When Avowed was first unveiled back at the Xbox summer showcase of 2021, a dark and moody CGI trailer of burning arrows and fantasy spell-and-sword dual wielding – all from the studio behind the likes of Pillars of Eternity and Fallout: New Vegas – positioned it as something of a first-party Skyrim for Xbox.

In the years since however, it’s become increasingly clear that’s simply not the game we should now expect from Avowed. It’s bright and colourful, it’s seemingly dialogue-heavy, and as we learned in further explanations of the game’s combat it is, if anything, only quite loosely an RPG. As Avowed’s director, Carrie Patel, put it to Eurogamer last year after a slightly unconvincing first demo of its combat, “the reference point we’ve been trying to point people to is The Outer Worlds.”

Since then, things have been a little quiet on the Avowed front, but over the weekend Xbox showed another trailer, this time with emphasis on the game’s overarching story – though again it was a little light on anything truly new. Thankfully, we also had a short roundtable interview with Carrie Patel again after the showcase ended, who spoke alongside the game’s art director Matt Hansen and was able to outline just a little more of what we can expect.

Avowed’s story trailer from the Xbox Showcase 2024.Watch on YouTube

On the role-playing front, Patel explained that it would likely be felt most prominently in Avowed’s dialogue. “We have skill trees that take your traditional fighter flavour, ranger, and wizard, and you can mix and match freely between them,” she said. “And you can build a character that either follows one of those vibes very closely or takes the best of what you like from each – and if you decide you don’t like your choices, you can pay a small fee and wipe them and build something entirely different.”


From a “narrative and dialogue perspective,” Patel continued, it’ll be “a huge part of the game, and exploring and really defining your role in it is about the choices you make moment-to-moment. There are skills that also have an impact in dialogue that will unlock certain options for you, the player will get to choose a background at the very beginning of the game that kind of flavours, ‘Here’s who you were before this mission, here’s how you came to prominence.'”

The player “can choose to lean into that, when they’re playing, or they can say, ‘Oh, this is just fun, and I want to use it’. But all of those things give the player different roleplay hooks.”

Avowed screenshot showing ballista-like machines firing off arrows.
There’s still no release date – yet – for Avowed, but its development team seem confident in a launch this year. | Image credit: Microsoft

“The biggest thing for us is always that choice and consequence, in quests, in major critical path moments, letting the player choose how to define the world and how to move the conflicts forward.”

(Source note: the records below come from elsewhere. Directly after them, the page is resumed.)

Simulation summary

compound; symmetry; system; functional; remark; result
ordered Hg0.5Zn0.5BeS2; I-42m; temperature: 300; r2SCAN; -; "average LTC at 300 K excluding isotope scattering, from r2SCAN Boltzmann transport calculations 6.50 W/m-K; four-phonon contribution to the total scattering rate of heat-carrying phonons at 300 K (BTE, r2SCAN) 13.9 %; cutoff MFP giving half of the total lattice thermal conductivity at 300 K by the BTE with the r2SCAN meta-GGA 42.6 nm"
Cs2MgSnCl6; Fm-3m; temperature: 600, bands: hse06, carriers: holes, doping: 19; strained cells' stresses (r2SCAN); -; longitudinal elastic constant cl (input to AMSET) 51 GPa
BiMo3Te3 (001) surface; Imma; -; r2SCAN+rVV10; -; E_surf 0.20 J/m²
LiLuMg18S4Se16; P3m1; -; HSE06; -; calculated energy gap 0.74 eV
Al6Ni6O18SrTi; R-3; -; r2SCAN+U; -; E_form -2.53 eV atom⁻¹
AlAsSi2; R3m; -; r2SCAN; -; "mass density 3.05 g/cc; atomisation energy per atom 4.23 eV atom⁻¹; N(EF) 0.063 per eV per atom"
MnO4Pb2; Pbam; temperature: 300; Boltzmann equation in PET-OMat, on a structure that the potential relaxed and DFT didn't; -; "isotropic average of the lattice thermal conductivity κl at 300 K from MLP-based BTE calculations 1.95 W/m-K; κL along the highest-κL direction (BTE, MLIP, 300 K) 3.09 W/m-K; κL along the lowest-κ direction at 300 K (MLIP, BTE) 1.34 W/m-K; lattice thermal conductivity anisotropy ratio κ_max/κ_min at 300 K (BTE, machine-learned potential) 2.30; mean lattice contribution to the thermal conductivity at 300 K with all elements monoisotopic (Boltzmann equation, machine-learnt potential) 1.96 W/m-K; mean relative phonon linewidth at 300 K (BTE, machine-learning potential) 3.30 %"
K5O4Ta; P4/nbm; -; r2SCAN; -; "smallest principal plasma frequency ħω_p 0.59 eV; second-largest principal plasma energy ħω_p as a fraction of the largest 1; solar absorptance of a flat surface 56 %; visible light transmission (VLT) at 10 nm film thickness 89 %; negative of the ratio of the real to the imaginary part of the permittivity at 633 nm 0.20; optical reflectance for 633 nm light 29 %"
Fe2Nb4O11Sr3; P4/mmm; -; r2SCAN; the magnetic order is undecided; "maximum atomic magnetic moment μ_max 2.13 μB; net magnetization 0.00 T; magnitude of the spin polarisation P at the Fermi energy 0.00 %; min(E_non-FM) − EFM -1 meV per magnetic atom"
C17H50Br; P1; -; r2SCAN, from the optical spectrum; -; ħω_p (Drude) 1.12 eV
Cu3Pd2; I4/mmm; -; r2SCAN; -; net magnetic moment μ 0.00 Bohr magnetons per atom
post-perovskite CaO3Pt (001) surface; -; -; r2SCAN; -; E_surf 1.74 J/m²
Ga3LiMg6; P63mc; -; r2SCAN; -; net magnetic moment μ 0.00 Bohr magnetons per atom
Ag3Au2Rb; P6/mmm; -; PBEsol; -; 300 K resistivity of 8-nm-wide square nanowires calculated with spin-orbit interaction 15.8 μΩ-cm
LaYNi4As4; P4/mmm; -; r2SCAN; -; a* − b* 1.0
KNiO2; Pbca; -; r2SCAN+U; -; "rigidity modulus 27 GPa; E 70 GPa"
Heusler Ag2LiSn (331) surface; -; -; r2SCAN; -; E_surf 0.74 J/m²
BiNb3Pb4Te2; P4/mmm; -; r2SCAN+rVV10; -; "mass density 9.73 g/cc; formation energy with respect to competing phases 70 meV/atom; atomisation energy per atom 4.18 eV atom⁻¹; N(EF) 0.62 per eV per atom"
CuMoO7W; C2; -; r2SCAN; -; cell volume per atom 13.2 A^3/atom
Bi4Hf3Ir3LuNi; R3m; -; r2SCAN+rVV10; -; "mass density 13.92 g/cc; formation energy with respect to competing phases 36 meV/atom; atomisation energy per atom 5.86 eV atom⁻¹"
O2TeTi2; C2; -; r2SCAN+U; -; net magnetic moment μ 0.41 Bohr magnetons per atom
Be4LiPd; F-43m; -; r2SCAN; -; "mass density 4.32 g/cc; formation energy with respect to competing phases 5 meV/atom; atomisation energy per atom 3.76 eV atom⁻¹; N(EF) 0.31 per eV per atom"
Sc3Se4; Cmmm; -; r2SCAN; -; minimum eigenvalue of the electron-phonon resistivity tensor ρe-ph at 300 K 27.19 μΩ-cm
Ra2SiO4; Pnma; -; DD-RSH-CAM with spin-orbit coupling; -; calculated DD-RSH-CAM minimum direct gap minus fundamental gap 0.15 eV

A further gameplay update is due, but beyond the areas that are still slightly unclear – in terms of the finer points in just how exactly Avowed’s moment-to-moment gameplay works – one stand-out observation from its latest trailer in the Xbox showcase was the continued lack of firm release date, with it still left open as merely “2024” for now. Is the studio confident of hitting that window and the game releasing before the end of the year?

“I’ll say, just having come from the studio last week, the game is looking fantastic,” answered Patel. “The team is putting a lot of love into the polish. So we feel very good about 2024.”

Hansen added that the team was currently “finalising”. He continued: “We’re in a polish phase. And that’s such a satisfing place to be for us – and there’s so many little things that we’re like ‘Oh, yeah, we didn’t think we’d be abel to get to that!'” Reassuringly, Patel meanwhile agreed the game was very much in the final stages of development.

One other, somewhat ominous question always lingers in conversations with Xbox’s first-party developers at the moment, which is how they’re feeling in the face of the publisher’s wildly unpopular surprise closures of award-winning studios such as Tango Gameworks and Arkane Austin. Does that sit in the back of your mind as an Xbox-owned developer? Much of the conversation, meanwhile, has centred on the impact of these closures on creativity – can a first-party studio at Microsoft feel safe to experiment and try new things when studios which have done so – and in many cases, done so extremely well – still get closed?

“As a developer – and as a player – it’s always sad and it always sucks to see studios close and devs lose their jobs… I really hope all those people land on their feet, because I know our indusutry is better with them in it,” Patel said.

“As for me and how I look at things, I guess first and foremost: I don’t believe in living in fear. Especially if you need to be invested in the creative process – you have to be invested in what you’re making, and you have to believe in it. And I do feel a strong sense of security in being part of Obsidian and, you know, being a part of a studio that was a successful independent developer for almost 15, 20 years.

Avowed screenshot showing a florescent-lit underground area.
Avowed has big RPG competition this year in the shape of Dragon Age: The Veilguard and Assassin’s Creed: Shadows. | Image credit: Microsoft

“I really trust in our leadership,” she added. “I trust in our process for making games and I trust in our players and our fans who believe in what we do. I’m definitely sad to hear about what’s happened to some of these other studios – it hasn’t diminished my commitment, or my belief in what we’re doing.”

Hansen, meanwhile, added that these situations are never as simple as the developers taking risks, and paying the price when they don’t work out. “These are very complex decisions with so much nuance behind what happens, because they’re challenging decisions that need to be made at times, and so I don’t find that creatively stifling at all. I feel deeply supported, both internally on the dev side and with fans, but also from Microsoft.” The situation was “unfortunate”, he added, “but at the same time, I’m not afraid.”

“As Matt said,” Patel continued, “we’ve been incredible well supported by Microsoft. We’ve also had Feargus Urquhart at the helm of the studio since its inception. And before that, when it was Black Isle Studios. He knows games, he loves games, and he’s been incredibly successful at hauling Obsidian through all of its various iterations. And again, I do want to emphasise that Microsoft leadership and Xbox leadership have also been incredible supportive of what we do, how we make games, and [are] very communicative with us as well.”

“The only side effect that I’ve personally felt since Microsoft aquired us is just more support,” Hansen said. “There’s less unknowns, less financial risk, and so we’re able to take more creative risk – but to do that in a measured way. It’s been a really, really rewarding process.”